VHS in off-World: Videograms of a Revolution

This programme presents two aspects of video as political tool: a medium allowing both the illegal exhibition of Western culture under Romania's dictatorship and a non-state, live record of the fall of the Ceausescu regime. Between 1984-89 in the apartments of tower blocks in Bucharest capital of a sequestered Communist Romania thousands of pirated videocassettes, forbidden films from the West were screened illegally. These films were tempered by the voice of Irina Margareta Nistor who frequently skirted exposure and arrest by Nicolae Ceasescu’s dreaded Securitate whilst simultaneously translating and dubbing the films into Romanian. 

 

20 November 2016

Take Two: Instrument / A Pollock of Sound

We are thrilled to host the London premiere, and sole UK Screening, of A Pollock of Sound: Borbetomagus, with filmmaker Jef Mertens in attendance for a Q&A. This programme presents two vital documents of the DIY music underground, with Jem Cohen's Instrument following Fugazi over ten years, followed by the first-ever full feature documentary on the legendary free-jazz and noise group Borbetomagus and their scorched earth approach to music.
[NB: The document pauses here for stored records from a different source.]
Relaxed structures from a DFT study of Ba on Y's site in Y2O3 (Ia-3)

They can include metastable forms and reference structures, such as a clean host or a free molecule. Learned potentials proposed many of the starting structures, and made any amorphous part.

A periodic cell (BaO96Y63, charge -1), relaxed in r2SCAN:
160
Lattice="-10.6087 -10.6087 0 -10.6087 0 -10.6087 0 -10.6087 -10.6087" pbc="T T T"
O -12.279 -12.097 -19.962
O -14.886 -14.439 -19.83
O -17.284 -16.953 -19.724
Y -13.612 -15.925 -18.562
Y -12.967 -10.577 -18.528
Y -15.904 -13.261 -18.218
Y -10.641 -7.942 -18.208
O -17.286 -14.876 -17.412
O -14.547 -11.65 -17.38
O -9.236 -9.561 -17.428
O -16.953 -19.724 -17.284
O -14.876 -17.413 -17.286
O -11.646 -12.102 -17.234
O -19.724 -17.284 -16.953
O -14.415 -14.535 -16.949
O -12.096 -9.225 -16.89
Y -13.261 -18.218 -15.903
Y -15.911 -15.911 -15.911
Y -18.562 -13.612 -15.925
Y -13.257 -12.912 -15.9
Y -10.604 -10.609 -15.915
Y -7.963 -8.301 -15.923
O -14.44 -19.83 -14.885
O -17.413 -17.286 -14.876
O -12.096 -14.526 -14.867
O -9.103 -11.987 -14.867
O -14.427 -9.224 -14.866
O -11.65 -17.38 -14.547
O -16.95 -14.415 -14.535
O -14.867 -12.096 -14.526
O -9.558 -9.11 -14.535
O -11.655 -6.791 -14.529
O -14.536 -16.95 -14.415
O -19.83 -14.885 -14.439
O -9.224 -14.867 -14.426
O -11.981 -11.646 -14.398
O -6.689 -9.563 -14.425
Y -15.926 -18.562 -13.612
Y -10.604 -13.258 -13.604
Y -18.219 -15.904 -13.26
Y -12.912 -15.9 -13.257
Y -13.604 -10.603 -13.258
Y -8.296 -10.607 -13.262
Y -3.008 -10.577 -13.275
Y -12.917 -5.293 -13.255
Y -10.577 -18.528 -12.966
Y -15.901 -13.257 -12.912
Y -5.293 -13.255 -12.916
Y -10.61 -7.955 -12.922
O -12.097 -19.962 -12.278
O -9.225 -16.891 -12.096
O -14.527 -14.867 -12.096
O -19.963 -12.278 -12.097
O -6.682 -11.659 -12.107
O -17.235 -11.645 -12.102
O -11.987 -9.561 -12.099
O -9.23 -6.35 -12.115
O -11.647 -14.398 -11.981
O -9.561 -12.099 -11.986
O -14.868 -9.102 -11.987
O -4.326 -9.121 -11.992
O -6.351 -6.791 -11.993
O -11.656 -3.789 -11.981
O -6.792 -14.529 -11.654
O -3.79 -11.981 -11.656
O -9.119 -9.231 -11.656
O -12.108 -6.682 -11.659
O -12.103 -17.235 -11.645
O -17.381 -14.547 -11.65
O -14.399 -11.981 -11.646
Y -7.942 -18.209 -10.641
Y -10.609 -15.915 -10.604
Y -13.258 -13.604 -10.603
Y -18.528 -12.967 -10.577
Y -7.955 -12.922 -10.61
Y -15.915 -10.604 -10.608
Y -10.609 -10.609 -10.608
Y -5.303 -10.613 -10.608
Y -13.262 -8.295 -10.607
Y -2.689 -8.251 -10.64
Y -7.96 -7.613 -10.614
Y -10.609 -5.302 -10.613
Y -5.304 -5.304 -10.608
Y -13.275 -3.008 -10.576
O -9.11 -14.535 -9.558
O -12.099 -11.986 -9.561
O -17.428 -9.236 -9.561
O -6.819 -9.236 -9.57
O -14.426 -6.688 -9.563
O -3.837 -6.67 -9.567
O -9.115 -3.983 -9.572
O -9.562 -17.428 -9.236
O -14.867 -14.426 -9.224
O -16.891 -12.096 -9.225
O -6.35 -12.115 -9.23
O -11.656 -9.118 -9.231
O -9.571 -6.819 -9.236
O -11.988 -14.867 -9.102
O -9.231 -11.656 -9.118
O -14.535 -9.558 -9.11
O -3.983 -9.572 -9.114
O -1.256 -8.938 -9.119
O -6.691 -6.35 -9.121
O -11.992 -4.326 -9.121
O -9.12 -1.256 -8.938
Y -10.608 -13.262 -8.295
Y -15.924 -7.962 -8.301
Y -5.317 -7.96 -8.305
Y -10.64 -2.689 -8.251
Y -8.301 -15.924 -7.962
Y -12.922 -10.61 -7.955
Y -7.613 -10.614 -7.959
Y -8.305 -5.317 -7.96
Y -2.999 -5.314 -7.956
Y -18.209 -10.641 -7.941
Y -10.614 -7.959 -7.613
Y -5.292 -2.655 -7.605
O -14.529 -11.654 -6.791
O -9.237 -9.571 -6.819
O -11.993 -6.351 -6.791
O -1.388 -6.331 -6.777
O -6.682 -4.268 -6.802
O -9.563 -14.426 -6.688
O -11.659 -12.107 -6.682
O -6.351 -9.121 -6.691
O -4.268 -6.803 -6.682
O -9.567 -3.837 -6.67
O -6.791 -11.993 -6.351
O -9.122 -6.691 -6.35
O -12.115 -9.23 -6.349
O -3.805 -3.931 -6.341
O -6.778 -1.387 -6.331
Y -13.255 -12.916 -5.293
Y -10.614 -10.608 -5.302
Y -5.304 -10.609 -5.304
Y -7.961 -8.305 -5.317
Y -2.656 -7.605 -5.292
Y -10.609 -5.304 -5.304
Y -5.306 -5.306 -5.306
Y 0 -5.304 -5.304
Y -7.957 -2.999 -5.314
Y -5.304 0 -5.304
O -9.121 -11.992 -4.326
O -6.803 -6.682 -4.268
O -1.493 -3.933 -4.264
O -9.572 -9.115 -3.983
O -6.342 -3.804 -3.931
O -4.264 -1.493 -3.933
O -11.981 -11.656 -3.789
O -6.67 -9.567 -3.837
O -3.931 -6.342 -3.804
Y -10.577 -13.275 -3.008
Y -5.314 -7.957 -2.998
Y -8.251 -10.64 -2.689
Y -7.605 -5.292 -2.655
O -3.933 -4.264 -1.493
O -6.332 -6.778 -1.387
O -8.938 -9.12 -1.255
Y -5.304 -5.304 0
Ba 0.001 0.002 0.002

A periodic cell (BaO48Y31, charge +1, net moment 2 μB), relaxed in HSE06:
80
Lattice="0 0 -10.6087 0 10.6087 0 10.6087 0 0" pbc="T T T"
Y 0.008 5.299 -10.596
Y 5.266 5.295 -10.599
Y 2.691 8.251 -10.597
Y 5.299 10.606 -10.594
Y 7.857 2.398 -10.531
O 3.774 1.365 -9.574
O 1.495 6.622 -9.557
O 6.754 3.955 -9.539
O 8.886 9.15 -9.301
O 1.029 3.775 -9.242
O 6.321 6.768 -9.223
O 4.304 9.122 -9.232
O 6.604 1.077 -9.086
O 9.338 1.633 -9.112
O 3.905 4.248 -9.123
O 9.216 6.368 -9.111
O 1.443 9.387 -9.003
Y 5.245 2.66 -8.276
Y 0.062 7.874 -8.228
Y 2.316 5.266 -7.954
Y 2.99 10.58 -7.954
Y 7.589 5.309 -7.927
Y 8.184 0.146 -7.813
Y 10.578 2.674 -7.595
Y 5.3 7.958 -7.605
O 1.354 1.042 -6.832
O 9.21 4.283 -6.783
O 3.925 6.336 -6.8
O 6.649 9.575 -6.753
O 4.236 1.482 -6.686
O 6.332 3.816 -6.675
O 1.058 6.773 -6.674
O 9.512 9.124 -6.72
O 3.809 9.215 -6.352
O 9.11 1.405 -6.26
O 1.48 3.925 -6.35
O 6.788 6.692 -6.338
Y 0.013 0.006 -5.307
Y 2.644 2.308 -5.329
Y 7.939 3.027 -5.281
Y 5.293 5.306 -5.303
Y 10.605 5.311 -5.313
Y 2.663 7.6 -5.31
Y 7.937 8.295 -5.298
Y 5.256 10.607 -5.309
O 6.75 1.386 -4.288
O 3.804 3.928 -4.264
O 9.111 6.692 -4.27
O 1.477 9.219 -4.318
O 1.047 1.49 -3.982
O 9.571 3.858 -3.941
O 4.269 6.808 -3.921
O 6.332 9.117 -3.922
O 3.921 1.049 -3.831
O 6.675 4.267 -3.806
O 1.388 6.329 -3.836
O 9.227 9.587 -3.77
Y 5.283 2.659 -3.007
Y 0.03 7.929 -3.014
Y 3.017 5.328 -2.661
Y 8.3 5.309 -2.674
Y 2.355 10.571 -2.691
Y 7.521 10.593 -2.727
Y 0.132 2.775 -2.412
Y 5.307 7.946 -2.303
O 9.13 1.305 -1.695
O 1.394 4.335 -1.488
O 6.675 6.323 -1.484
O 1.23 8.954 -1.482
O 3.992 9.569 -1.498
O 6.378 1.496 -1.387
O 4.263 3.817 -1.384
O 9.547 6.787 -1.371
O 1.591 1.465 -1.23
O 9.121 3.886 -1.077
O 3.842 6.677 -1.047
O 6.876 9.232 -1.027
Y 2.659 2.993 -0.023
Y 7.887 7.51 -0.019
Ba 10.589 10.597 -0.014

A periodic cell (BaO48Y31, net moment 1 μB), relaxed in HSE06:
80
Lattice="0 0 -10.6087 0 10.6087 0 10.6087 0 0" pbc="T T T"
Ba 0.005 0.009 -10.597
Y 5.304 0 -10.606
Y 7.912 2.367 -10.586
Y 0.001 5.305 -10.607
Y 5.31 5.301 -10.605
Y 7.936 7.596 -10.574
O 3.783 1.375 -9.554
O 6.766 3.935 -9.55
O 1.481 6.683 -9.54
O 8.949 9.116 -9.347
O 1.047 3.795 -9.236
O 6.328 6.778 -9.212
O 4.247 9.115 -9.216
O 6.621 1.046 -9.102
O 9.359 1.653 -9.107
O 3.925 4.269 -9.119
O 9.214 6.279 -9.105
O 1.428 9.409 -9.019
Y 5.285 2.658 -8.298
Y 10.505 7.872 -8.232
Y 2.304 5.291 -7.954
Y 3.05 0.022 -7.911
Y 8.246 0.028 -7.904
Y 7.588 5.286 -7.934
Y 10.574 2.672 -7.591
Y 5.315 7.952 -7.595
O 1.374 1.034 -6.844
O 9.213 4.277 -6.761
O 3.927 6.345 -6.796
O 6.671 9.561 -6.756
O 4.263 1.485 -6.682
O 6.338 3.803 -6.671
O 1.036 6.773 -6.674
O 9.56 9.107 -6.622
O 9.118 1.386 -6.282
O 1.49 3.927 -6.345
O 6.799 6.684 -6.334
O 3.831 9.228 -6.339
Y 0.001 0.001 -5.297
Y 5.312 0.001 -5.293
Y 2.646 2.311 -5.316
Y 7.96 3.008 -5.279
Y 0.002 5.302 -5.293
Y 5.308 5.304 -5.298
Y 2.654 7.602 -5.313
Y 7.965 8.3 -5.276
O 6.785 1.385 -4.254
O 3.813 3.924 -4.267
O 9.124 6.681 -4.252
O 1.496 9.225 -4.316
O 1.052 1.501 -3.977
O 9.574 3.834 -3.918
O 4.275 6.804 -3.927
O 6.359 9.129 -3.91
O 3.94 1.048 -3.842
O 6.686 4.266 -3.799
O 1.399 6.336 -3.833
O 9.241 9.571 -3.764
Y 5.296 2.655 -3.001
Y 0.035 7.943 -3.007
Y 7.588 -0.001 -2.666
Y 3.019 5.314 -2.667
Y 2.364 10.585 -2.694
Y 8.311 5.319 -2.64
Y 0.075 2.709 -2.35
Y 5.338 7.952 -2.307
O 9.193 1.18 -1.568
O 1.393 4.325 -1.492
O 6.69 6.342 -1.479
O 1.252 8.959 -1.486
O 3.99 9.556 -1.5
O 6.336 1.49 -1.379
O 4.282 3.832 -1.387
O 9.568 6.824 -1.359
O 1.672 1.49 -1.246
O 3.851 6.667 -1.056
O 9.13 3.947 -1.047
O 6.826 9.234 -1.037
Y 2.675 3.017 -0.026
Y 2.714 8.226 -0.044

A periodic cell (BaO48Y31, charge -1), relaxed in HSE06:
80
Lattice="0 0 -10.6087 0 10.6087 0 10.6087 0 0" pbc="T T T"
Y 7.942 7.599 -10.572
Y 2.688 8.249 -10.582
O 3.771 1.367 -9.567
O 6.762 3.93 -9.568
O 1.496 6.624 -9.566
O 8.943 9.119 -9.353
O 1.042 3.773 -9.244
O 6.334 6.768 -9.216
O 4.323 9.11 -9.225
O 6.623 1.045 -9.113
O 9.346 1.668 -9.121
O 3.922 4.26 -9.127
O 9.221 6.284 -9.115
O 1.49 9.348 -8.943
Y 5.278 2.642 -8.312
Y 10.577 7.918 -8.252
Y 2.299 5.28 -7.969
Y 7.596 5.283 -7.957
Y 8.248 0.028 -7.922
Y 3.011 10.569 -7.946
Y 10.569 2.663 -7.6
Y 5.326 7.954 -7.601
O 1.367 1.042 -6.839
O 9.211 4.273 -6.771
O 3.929 6.336 -6.808
O 6.676 9.566 -6.764
O 4.26 1.484 -6.688
O 6.336 3.801 -6.68
O 1.042 6.762 -6.68
O 9.563 9.111 -6.627
O 1.483 3.923 -6.351
O 9.108 1.387 -6.288
O 6.804 6.677 -6.338
O 3.839 9.211 -6.337
Y 10.606 0.002 -5.307
Y 2.641 2.3 -5.332
Y 7.954 3.01 -5.282
Y 5.302 5.303 -5.308
Y 10.607 5.305 -5.307
Y 2.653 7.598 -5.328
Y 7.966 8.308 -5.284
Y 5.303 10.607 -5.305
O 6.767 1.395 -4.277
O 3.801 3.93 -4.275
O 9.123 6.686 -4.261
O 1.494 9.223 -4.328
O 1.044 1.497 -3.987
O 9.566 3.847 -3.933
O 4.272 6.805 -3.934
O 6.348 9.123 -3.925
O 3.929 1.044 -3.849
O 6.676 4.273 -3.806
O 1.395 6.334 -3.843
O 9.24 9.563 -3.775
Y 5.283 2.654 -3.013
Y 0.04 7.944 -3.01
Y 7.598 0.04 -2.668
Y 3.01 5.328 -2.656
Y 2.357 10.577 -2.693
Y 8.306 5.326 -2.643
Y 0.027 2.688 -2.362
Y 5.325 7.967 -2.303
O 9.119 1.257 -1.668
O 1.385 4.323 -1.501
O 6.684 6.349 -1.487
O 1.257 8.944 -1.491
O 3.983 9.564 -1.498
O 6.282 1.496 -1.389
O 4.272 3.839 -1.4
O 9.562 6.836 -1.371
O 1.668 1.491 -1.264
O 9.112 3.984 -1.046
O 3.846 6.677 -1.045
O 6.835 9.241 -1.048
Ba 0.002 0.003 0
Y 5.304 -0.001 -0.001
Y 7.916 2.358 -0.036
Y 2.664 3.011 -0.041
Y 0.001 5.305 -0.004
Y 5.304 5.303 -0.004

A periodic cell (BaO48Y31, net moment 1 μB), relaxed in HSE06:
80
Lattice="0 0 -10.6087 0 10.6087 0 10.6087 0 0" pbc="T T T"
Y 0.023 5.293 -10.584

From 1979 on, Borbetomagus have persevered a "no holds barred" musical style,with both saxophone players extending techniques beyond recognition and a guitar player utilising metal shards besides a plectrum, the band have showcased a whole new vocabulary staying true to the word "free". A limited edition vinyl pressing of a newly released and extremely rare studio recording by the band will be available to buy before and after the screening. 

 

25 November 2016

Second Run: The Shop on the High Street

Part of the 20th Made in Prague Festival and in collaboration with Second Run, we present Ján Kadár and Elmar Klos’ The Shop on the High Street, a complex tale of ordinary lives disturbed and destroyed by war. One of the cornerstones of World Cinema, The Shop on the High Street is also perhaps the most internationally renowned film in all Czechoslovak cinema. "Tóno" Brtko, a poor carpenter, is appointed by his despised Nazi brother-in-law to be "Aryan controller" of an old Jewish widow’s sewing shop in a Nazi-occupied Slovakia in 1942. The widow, Rozalia is near deaf, isolated and partially sighted, barely even aware of the war or able to comprehend the danger in which she lives. Believing Tóno is simply her new assistant, the two develop a friendship that sees him maintaining that fiction as he attempts to protect her from the encroaching Nazi horror. 

 

27 November 2016

Adaptations: Taskafa: Stories of the Street

Marking internationally acclaimed writer John Berger's 90th birthday this month, Whitechapel film curator Gareth Evans presents a special screening of Berger's film collaboration with Andrea Luka Zimmerman. Drawing on text from his novel King, Taskafa: Stories of the Street celebrates the street dogs of Istanbul. At once a genuinely singular portrait of a world city in transition, an affecting and committed study of those marginalized by globalization and an empathetic vision of resistance through a wholly different register of belonging, Taskafa is that rarest of breeds, a work of poetry and praise, singing of the heightened daily joys that come from a true comradeship between species.